When we model data with regression, we make certain assumptions. Those assumptions allow us to make statistical statements about our model and predictions. For standard linear regression (SLR), we make the following assumptions:
Standard Linear Regression:
\[ Y_i=\beta_0+ \beta_1x_{i,1}+ \beta_2x_{i,2} +...+ \beta_px_{i,p}+\epsilon_i, i=1,...,n\] The assumptions that we make have to do with the error term \(\epsilon\) above. Specifically…
- Linearity/Mean Zero: In other words, the expected value of the error terms in our model is zero \(E(\epsilon_i)=0\).
- Constan Variance: The variance of the error terms is constant e.g. \(Var(\epsilon_i)=\sigma^2\)
- Independence: {\(\epsilon_1,...,\epsilon_n\)} are independent random variables.
- Normality: The errors are normally distributed: \(\epsilon_i\sim N(\mu,\sigma^2)\)
In our case, however, the response variable does NOT follow a normal distribution. Ok. That is fine, and it gives rise to the Generalized Linear Model…
\[g(E(Y|x_i,...,x_p))=\beta_0+\beta_1x_{i,1}+ \beta_2x_{i,2} +...+ \beta_px_{i,p}\] \[OR\]

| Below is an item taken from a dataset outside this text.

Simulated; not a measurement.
{"formula": "SrTa2O6", "space_group": "Pnma", "property": "an insulator's gap by self-consistent GW, with excitons in the screening", "method": {"name": "QSGW with the vertex, starting from the crystal as relaxed in r²SCAN", "program": "VASP 6.6.1; our DFT code", "as_run": ["QSGW with the vertex, by VASP on top of our DFT code's G₀W₀, on the structure that r²SCAN relaxed in our DFT code, without spin–orbit coupling or phonons. Starting from HSE06, the levels and orbitals are iterated in both G and the screening, first plainly and then with the attraction between electrons and holes in the screening."], "by_quantity": ["band gap, least direct gap: QSGW with the vertex"], "in_general": "Quasiparticle self-consistent GW, with a vertex that adds the attraction between electrons and holes to its screening, and so removes most of plain QSGW's excess. A like method missed measured gaps by 0.3 eV on average over 101 crystals (Großmann and colleagues, 2025). Spin–orbit coupling and phonons, which both narrow gaps, are left out. Our DFT code calculates the first step and VASP the further cycles. Our own scripts extrapolate the first step in plane waves and k-points, add the cycles' change, corrected for their coarse mesh, and interpolate onto denser bands.", "caveats": ["The vertex's step is from 4 k-points, with 108 filled bands and 23 empty ones. The numerical error is about ±0.50 eV, its largest part from the vertex's bands and cycles."]}, "notes": ["QSGW with the vertex, by VASP on top of our DFT code's G₀W₀, on the structure that r²SCAN relaxed in our DFT code, without spin–orbit coupling or phonons. Starting from HSE06, the levels and orbitals are iterated in both G and the screening, first plainly and then with the attraction between electrons and holes in the screening.", "The attraction between electrons and holes makes the electrons screen more strongly, and that is what narrows the gap."], "structure": {"cell": {"a": 11.044, "b": 7.638, "c": 5.625}, "sites": [["Sr", "4c", 0.0394, 0.25, 0.0378], ["Ta", "8d", 0.1426, 0.5043, 0.5354], ["O", "4c", 0.1461, 0.25, 0.4695], ["O", "4c", 0.3702, 0.25, 0.1384], ["O", "8d", 0.0242, 0.5337, 0.2819], ["O", "8d", 0.2134, 0.0489, 0.859]], "relaxed_in": "r²SCAN", "starting_structure": "a measured one from the Crystallography Open Database"}, "values": {"band_gap_by_QSGW_with_the_vertex_in_eV": 6.29, "least_direct_gap_by_QSGW_with_the_vertex_in_eV": 6.29}, "notes_on_the_results": {"notes": ["Band gap by QSGW with the vertex: 6.29 eV, direct, at Γ. Other k-points, in another valley or along a flat band, lie so near an edge in energy that whether the gap is direct is too close to tell. Taken at face value, the valence band is 0.02 eV lower at a point near k = (0.33, 0.17, 0.08) than at Γ. Here k is in the reciprocal axes of the conventional cell.", "Between the two edge states HSE06 gives a gap of 4.86 eV, one step of GW from it gives 5.68, QSGW gives 6.49 and QSGW with the vertex gives 6.29.", "Spin–orbit coupling narrows r²SCAN's gap by 0.03 eV, which isn't included."], "on_the_method": {"uncertainty_of_the_calculation": {"band gap": "0.5 eV"}}}, "run_times": {"this_calculation": ["Our DFT code, G₀W₀@HSE06 quasiparticle energies with their ground state (36 atoms, 8 k-points, 1,221 bands, 100 eV screening cutoff): 67 s on 16 vCPUs (AMD EPYC).", "Our DFT code, G₀W₀@HSE06 quasiparticle energies with their ground state (36 atoms, 16 k-points, 1,221 bands, 100 eV screening cutoff): 1.9 min on 60 vCPUs (AMD EPYC).", "Our DFT code, G₀W₀@r²SCAN quasiparticle energies with their ground state, 2 runs (36 atoms, 2 k-points): 45 s (1,221 bands, 100 eV screening cutoff) and 84 s (1,359 bands, 105 eV screening cutoff) on 4 vCPUs (AMD EPYC).", "Our DFT code, G₀W₀@r²SCAN quasiparticle energies with their ground state (36 atoms, 2 k-points, 2,484 bands, 165 eV screening cutoff): 4.0 min on 16 vCPUs (Intel Xeon).", "Our DFT code, G₀W₀@r²SCAN quasiparticle energies with their ground state (36 atoms, 2 k-points, 4,717 bands, 260 eV screening cutoff): 3.9 min on 60 vCPUs (AMD EPYC).", "Our DFT code, r²SCAN single point with band energies, 2 runs (36 atoms, 24 k-points): 15 s (bands at 1 k-point) and 19 s (bands at 2 k-points) on 4 vCPUs (AMD EPYC).", "Our DFT code, r²SCAN+SOC single point with band energies (36 atoms, 24 k-points, with a search for the band edges over many further k-points): 36 s on 16 vCPUs (AMD EPYC)."]}}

\[E(Y|x_i,...,x_p)=g^{-1}(\beta_0+\beta_1x_{i,1}+ \beta_2x_{i,2} +...+ \beta_px_{i,p})\] Where \(g()\) is a “link” function and \(g^{-1}()\) is the inverse of that function. We pick the link function based ont he distribution of Y. In this case we pick the link function based on the fact that Y above belongs to a family of “exponential” distribution. In the case where our response data is distributed as a Poission random variable, we use the following approach:
\[ ln(E(Y|x_i,...,x_n)) = \beta_0+\beta_1x_1 + \beta_2x_2 +...+ \beta_px_p \]
\[OR\] \[ E(Y|x_i,...,x_n)) = e^{\beta_0+\beta_1x_1 + \beta_2x_2 +...+ \beta_px_p} \]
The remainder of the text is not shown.